Why don't Scala primitives show up as type par

2019-04-05 14:27发布

问题:

Given the following case class:

case class Foo(
    bar: Int,
    baz: Boolean,
    qux: Option[Int],
    quux: Option[Boolean],
    quuux: Option[Integer]
)

I would expect the following:

for (f <- classOf[Foo].getDeclaredFields) {
    println(f.getGenericType)
}

to produce something like:

int
boolean
scala.Option<int>
scala.Option<boolean>
scala.Option<java.lang.Integer>

But instead, it produces:

int
boolean
scala.Option<java.lang.Object>
scala.Option<java.lang.Object>
scala.Option<java.lang.Integer>

Why do the primitives get erased from the generics, instead of getting treated as java.lang.Integer.TYPE and java.lang.Boolean.TYPE, as appears to happen with the plain fields?

And is there any way to retrieve the primitive type parameters from classOf[Foo]?

回答1:

Scala thinks that the generic parameter for primitives is scala.<Primitive> e.g. scala.Int.
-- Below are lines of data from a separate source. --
Orthorhombic SnGe4Se5 from first principles

The starting structure is that of GeSe (Fm-3m), with 1/5 of the Ge replaced by Sn in one ordered arrangement.

Method
The geometry is from r2SCAN (VASP, 500 eV cutoff) under symmetry constraints. Values from PBEsol (GPAW), the machine-learned potential PET-MAD-S 1.6 and SOGGA (VASP) follow a separate relaxation.

Computing times, on virtual CPUs of a shared Intel Xeon server
Method | k-points | One run
r2SCAN (VASP) | 7×7×7 | not given
r2SCAN (GPAW) | 7×7×7 | 20 min on 8 CPUs
PBEsol (GPAW) | 7×7×7 | 10 min on 8 CPUs
SOGGA (VASP) | 7×7×7 | not given
LAK (VASP) | 7×7×7 | not given
HSE06 (VASP) | 4×4×4 | not given
PET-MAD-S 1.6 | n/a | under 1 s on 1 CPU
One run is the wall time to compute the 10-atom cell from scratch, at fixed geometry with those k-points, plus any analysis of its bands, orbitals and charges, which differs between methods. Semilocal runs correct the energies, forces and stresses of HSE06 (VASP) for a coarse k-mesh, and a single run's time leaves them out.

A machine-learned potential finds that this structure, once disturbed, distorts and gains at least 20 meV per atom. SOGGA is a GGA for solids, which keeps the gradient expansion to second order.

Structure
The crystal is orthorhombic (Immm). Its primitive cell in POSCAR format:
SnGe4Se5
1.0
-4.0214 0 0
0 5.7114 0
2.0107 -2.8557 -10.1115
Ge Se Sn
4 5 1
Direct
0.3972 0.3972 0.7943
0.7988 0.7988 0.5975
0.2012 0.2012 0.4025
0.6028 0.6028 0.2057
0 0.5 0
0.3925 0.8925 0.7849
0.8022 0.3022 0.6045
0.1978 0.6978 0.3955
0.6075 0.1075 0.2151
0 0 0

Sn has 6 Se at 2.86 to 2.96 Å; Ge has 6 Se at 2.76 to 2.89 Å.

Properties
Property | r2SCAN | PBEsol | PET-MAD-S 1.6 | SOGGA
Formation energy (eV/atom) | −0.181 | −0.277 | −0.183 | −0.274
Volume per atom (Å³) | 23.22 | 22.44 | 23.44 | 22.05

It has no band gap in r2SCAN. It has none in HSE06 either.

Stability
At 0 K, PET-MAD-S 1.6 finds it unstable, with imaginary vibration at the zone centre (down to 105i cm⁻¹).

It doesn't store the type in the Java class file, though arguably it could. (Or not; depends on whether there needs to be a distinction between Int and java.lang.Integer; under the hood the boxed form is java.lang.Integer, even if the compiler does a good job making you believe it is Int.)

Anyway, Scala has its own reflection capabilities which are in flux, but with 2.10 you can find the arguments of the Option types like so:

import scala.reflect.runtime.universe._
typeTag[Foo].tpe.members.collect{
  case m: MethodSymbol if m.isCaseAccessor => m 
}.foreach(m => println(m.name + " " + m.typeSignature))

and you'll get something like

quuux => scala.Option[java.lang.Integer]
quux => scala.Option[scala.Boolean]
qux => scala.Option[scala.Int]
baz => scala.Boolean
bar => scala.Int